A. Divides your mind.  You can’t concentrate if apprehensions are constantly distracting you.

B. Stifles your ability to think and act rightly.  Anxieties cloud your mind and keep you from behaving as you should.

C. Causes indecision.  Fear can paralyze you when you need to make choices.

D. Undermines self-confidence.  God has given every person skills and talents, but fear causes you to doubt you can accomplish His work.

E. Results in panic.  If you lose the ability to manage your fears, they control you.

F. Enslaves you in uncertainty.  Whenever long-term situations like health or financial worries have uncertain outcomes, you can be consumed with worry about the future.

G. Destroys relationships.  Those who have experienced difficulties in past relationships may find the fear of repeating those mistakes keeps them from forming new ones.

H. Steals joy and peace.  Think of your life as a machine, and joy and peace are the oil that keeps it running.  Fear is like sand that grinds away at the gears and erodes your happiness.

I. Blocks spiritual growth.  You’ll never be able to become the person God wants you to be if you’re afraid to step out in obedience.

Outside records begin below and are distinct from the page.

HSE06+D3 run on GaCl (space group C2/m) finished: calculated direct gap E_g,dir = 1.467 eV
SOGGA run on InPbClI₂ (space group Cmcm), atomically thin sheet, 2 layers finished: calculated direct gap E_g,dir = 2.384 eV
HSEsol run on Hf3Pt2Se10 (space group C2/m) finished: calculated direct gap E_g,dir = 1.171 eV
HSE06 run on YZnAsO (space group R3̄m) finished: calculated direct gap E_g,dir = 1.517 eV, harmonic average of the effective mass of holes over crystal directions = 0.309 m0 [expt.: YZnAsO (P4/nmm): band gap = 1.9 eV (optical)]
HISS run on MgZn₂S₃ (space group Cmc2₁), (100)-oriented surface, 5.8 Å film finished: calculated direct gap E_g,dir = 4.733 eV
HSE06 run on Zn₂GeTe₄ (space group I4̄2m), (101)-oriented surface, 16.0 Å film finished: calculated direct gap E_g,dir = 1.783 eV
HSE06 run on ordered In₀.₂₅Al₀.₇₅P₀.₂₅As₀.₇₅ (space group P3m1), (112̄0)-oriented surface, 8.1 Å film finished: calculated direct gap E_g,dir = 2.339 eV
PBEsol run on HgZn2S3, (11-20) film, about 8 Å thick (on the ordered crystal's own axes), with Te for the outermost S finished: calculated direct gap E_g,dir = 1.671 eV
HISS+SOC run on CsHO (space group Pnma), (100)-oriented surface, 4.4 Å film finished: calculated direct gap E_g,dir = 4.502 eV
HSE06 run on LiScSi2O6 (space group C2/c), (001) surface, 7.5 Å film finished: calculated direct gap E_g,dir = 4.185 eV
HSE06 run on In₃Al₂N₂P₃ (space group Imm2), (010)-oriented surface, 7.7 Å film finished: calculated direct gap E_g,dir = 1.109 eV
HSE06 run on ordered In₀.₆Al₀.₄P₀.₂As₀.₈ (space group Imm2), (100)-oriented surface, 6.2 Å film finished: calculated direct gap E_g,dir = 1.275 eV
HSE06+D3 run on Li₂HfCl₆ (space group R3̄), atomically thin sheet, 1 layer finished: calculated direct gap E_g,dir = 5.755 eV
N12-SX run on MgCuP (space group F4̄3m), (110)-oriented surface, 6.1 Å film finished: calculated direct gap E_g,dir = 0.957 eV
HISS run on In4Ga2Te3Se3 (space group Cm), sheet, 2 layers finished: calculated direct gap E_g,dir = 1.813 eV
r2SCAN+D3(BJ)+SOC run on Hf₂PtSe₃Te₃ (space group Cm) finished: calculated direct gap E_g,dir = 0.398 eV
HSE06 run on Cs₂Pb₂STe₂ (space group C2/m), (010)-oriented surface, 5.2 Å film finished: calculated direct gap E_g,dir = 2.306 eV
r²SCAN run on Sr₂NF, (001)-oriented slab, about 13 Å thick, with Cl for the outermost F finished: calculated direct gap E_g,dir = 1.498 eV
mTASK run on Na4TlI5 (space group Immm), (100) surface, 9.1 Å film finished: calculated direct gap E_g,dir = 4.899 eV
HSE06 run on CsVCl₆ (space group C2/m), (010)-oriented surface, 10.3 Å film finished: calculated direct gap E_g,dir = 1.923 eV
r2SCAN+D3(BJ) run on YInI6 (space group C2), sheet, 3 layers finished: calculated direct gap E_g,dir = 2.079 eV
HISS run on ordered BaS₀.₂Se₀.₈ (space group Immm), (100)-oriented surface, 4.6 Å film finished: calculated direct gap E_g,dir = 3.474 eV
r²SCAN run on Rb₂PoBr₆ (space group Fm3̄m) finished: calculated direct gap E_g,dir = 3.050 eV
N12-SX run on LiCl, (110)-oriented slab, about 12 Å thick, with Cu for the outermost Li finished: calculated direct gap E_g,dir = 4.444 eV
EV93 run on Nb2W2O11 (space group R-3m), sheet, 1 layer finished: calculated direct gap E_g,dir = 2.630 eV
HSE06 run on Cu₂CdSiS₃Se (space group Cm), (010)-oriented surface, 15.5 Å film finished: calculated direct gap E_g,dir = 2.380 eV
HSEsol run on Ca₃HfZr₂N₆ (space group C2/m), (100)-oriented surface, 7.0 Å film finished: calculated direct gap E_g,dir = 1.702 eV
r2SCAN+D3(BJ) run on ordered Sn₀.₂₅Ge₀.₇₅ (space group Imm2), (010)-oriented surface, 6.8 Å film, hydrogen-capped finished: calculated direct gap E_g,dir = 0.302 eV
r2SCAN+rVV10 run on SrCaCr2O8 (space group I-4m2), (100) surface, 3.7 Å film finished: calculated direct gap E_g,dir = 3.334 eV
N12-SX run on GeS₂ (space group Fdd2), (100)-oriented surface, 11.9 Å film (remark: doubtful: the cells may differ in a second way, such as a distortion that only some of them made, so their differences needn't come from the stated change) finished: calculated direct gap E_g,dir = 2.866 eV
HSE06@PBE run on Al2BP2As (space group I-4m2) finished: calculated direct gap E_g,dir = 1.661 eV
HISS run on Ga2O3 (space group Pbcn), (100) surface, 3.7 Å film finished: calculated direct gap E_g,dir = 4.576 eV [expt.: bulk Ga2O3 (β, C2/m): smallest direct gap = 4.9 eV (ARPES)]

J. Affects health.  Prolonged fearful anxiety is linked to many physical disorders.

How should you deal with fear?

A. Acknowledge it.  Before you can begin to deal with your fear, you must admit it’s a problem in your life.

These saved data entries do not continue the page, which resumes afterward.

Simulation summary

Crystal, Symmetry, Case, observed, Functional, Remark, Result
WO3, P4/nmm, -2% biaxial strain in the (001) plane, -, SevenNet-0 (machine-learned potential), -, lowest zone-centre optic mode frequency (negative when imaginary) -126.4 cm⁻¹
SrSnHfTiO6, F-43m, -, -, PBE+U, -, "calculated direct gap Eg,dir 2.861 eV"
WMoN2, "Pmc21, #26", "biaxial ε∥ = +3%, (100) plane", -, DFT (PBEsol), -, cell volume per atom 10 Å³/atom
MgCdZn2O4, P1, -, -, DFT-LDA, -, formation energy per atom -1.7 eV per atom
Nb3CN2, C2/m, +3.6% uniaxial strain along [001], -, DFT (r2SCAN), -, cell volume per atom 11 Å³/atom
trigonal Te, -, uniaxial strain ∥ [11-20]: -2.25%, -, DFT (PBE), -, lowest zone-centre optic mode frequency (negative when imaginary) 79.46 cm⁻¹
HgMnS2, "Cm, #8", -, -, DFT (PBEsol), -, magnetic moment per atom 0.0 μ_B/atom
YIn2N3, "P-3m1, #164", -, -, DFT (PBEsol), -, "calculated direct gap Eg,dir 0.893 eV"
La5YO9, P3m1, -, -, SevenNet-0 (machine-learned potential), -, elastic tensor component C44 48.26 GPa; VRH Poisson's ratio 0.400; vL (polycrystal) 4.757 km s⁻¹; transverse acoustic velocity vT in polycrystalline form 1.939 km s⁻¹; Debye temperature from elastic constants 258.4 K
NbWMo2Ge8, "Pmmm, #47", -, -, DFT (PBEsol), -, length of lattice vector a 3.311 Å; unit-cell parameter b 6.635 Å; cell parameter along the c axis 8.259 Å; crystal density 9.606 g cm⁻³; average nearest-neighbor distance 2.685 Å
Mg2PtO4, "Imma, #74", "-2.25% uniaxial deformation along [001], cell otherwise fixed", -, DFT-LDA, -, average nearest-neighbor distance 1.967 Å; shortest O–neighbor distance in the first coordination shell 1.917 Å; longest O bond length in the first coordination shell 2.067 Å
Pb3HfZrTiO9, "P3m1, #156", -, -, DFT (r2SCAN), -, reciprocal of the direction-averaged inverse hole effective mass 0.718 m₀
NiAgAl3, "P3m1, #156", "biaxial ε∥ = +1.2%, (0001) plane", -, r2SCAN+rVV10, -, cell volume per atom 16 Å³/atom
ZnSnS2, P4/nmm, at 2 GPa, -, DFT-LDA, -, density of states within about 0.2 eV of the Fermi energy 0.219 states/eV per atom
TaNb2VO10, "Pm, #6", uniaxial strain ∥ [100]: -1.5%, -, MS2, -, "calculated direct gap Eg,dir 2.417 eV"
α-quartz GeO2, P3221, -, "volume 13.54 Å³/atom (298 K, diffraction)", rigid-ion Morse (force field), -, cell volume per atom 17 Å³/atom
Co3Sn2O8, "P21/c, #14", -, -, PBE+U, -, magnetic moment per atom 0.7 μ_B/atom
MgPbZnS3, P3m1, -, -, DFT (PBEsol), -, crystal density 5.607 g cm⁻³; average nearest-neighbor distance 2.627 Å; length of lattice vector a 3.766 Å; cell parameter along the c axis 9.479 Å; mean bond length between the Pb site and its 6 nearest neighbours 2.910 Å
PtCuAl, "Imm2, #44", -, -, PET-OMat-S (machine-learned potential), -, polycrystalline shear modulus in the Voigt-Reuss-Hill approximation 55.61 GPa; Young's modulus (Voigt–Reuss–Hill average) 149.9 GPa; VRH Poisson's ratio 0.347; vL (polycrystal) 4.558 km s⁻¹; transverse acoustic velocity vT in polycrystalline form 2.203 km s⁻¹; Debye temperature from elastic constants 307.4 K
Ta2O5, Cmmm, -, "Ta2O5 (Amm2): band gap 4.0 eV (powder, diffuse reflectance)", PBE+rVV10L, -, "calculated direct gap Eg,dir 2.803 eV"
hexagonal CdTe, -, -, CdTe (F-43m): volume 34.01 Å³/atom (diffraction), BLYP, -, cell volume per atom 39 Å³/atom
corundum-type In2O3, "R-3c, #167", -, volume 12.61 Å³/atom (diffraction), PBE+D3(BJ), -, cell volume per atom 13 Å³/atom
Pb3C2Ge, Cm, -, -, DFT (PBEsol), -, density of states within about 0.4 eV of the Fermi energy 0.188 states/eV per atom
MgZn6O7, "Cm, #8", "biaxial ε∥ = +1%, (001) plane", -, DFT (PBE), -, CBM effective mass 0.17 m₀
Hf5ZrN6, P2/m, -, -, PET-MAD-S 1.6 (machine-learned potential), -, lowest zone-centre optic mode frequency (negative when imaginary) 102.0 cm⁻¹
gamma-MgH2, "Pbcn, #60", Pbcn starting configuration, -, DFT (PBEsol), -, static relative permittivity 12
WN, P63mc, -, "WN (P-6m2): bulk modulus 342 GPa (powder, hydrostatic volume compression)", DFT (PBEsol), -, bulk modulus B 322 GPa
La3BiO4Cl4, "I4mm, #107", -, -, vdW-DF-C09, -, calculated band gap 3.8 eV
In2Ga2P3As, Pm, on the lattice of In2Al2P3As, -, DFT (PBEsol), -, average nearest-neighbor distance 2.430 Å; mean bond length between the Ga site and its 4 nearest neighbours 2.428 Å
HfSi4C5, "I-4m2, #119", -, -, DFT (PBE), without LO-TO splitting, highest-frequency Γ mode without LO–TO splitting 859 cm⁻¹
Na2SnSe3, "P-1, #2", -, "Na2SnSe3 (orthorhombic): density 3.86 g/cm³ (single crystal, calculated from X-ray cell)", DFT (PBEsol), -, crystal density 4.215 g cm⁻³; average nearest-neighbor distance 2.654 Å; length of lattice vector a 6.013 Å; unit-cell parameter b 6.934 Å; cell parameter along the c axis 8.316 Å; average Na-site bond length (first coordination sphere) 3.338 Å
NiVBi2O8, Imm2, -, -, PBE+U, -, maximum spin magnetic moment on a single atom 1.790 μ_B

B. Identify its source.  Ask yourself if you’re afraid of a situation with an uncertain outcome or of the consequences of past choices.  Once you know the true source, you can address it.

C. Change your focus.  When your attention is fixed on your fears, they only get worse.  The only way to reverse this negative process is to shift your focus to the most powerful weapon you have—the Word of God.

D. Rely on Isaiah 41:10.  What you are facing is a faith battle.  This verse can be your anchor in fearful times if you’ll believe it and count it as true in your situation.

E. Lay down your fear.  Based on the certainty that the Lord is faithful, loving, and omnipotent, you have no reason to hold on to your anxieties.

Conclusion:

What are you going to do with your fears?  You can either keep them and suffer the negative consequences, or you can trust the Lord and place them in His loving hands.  Although God doesn’t say in Isaiah 41:10 that He will remove you from fearful circumstances, He promises to strengthen and sustain you through them.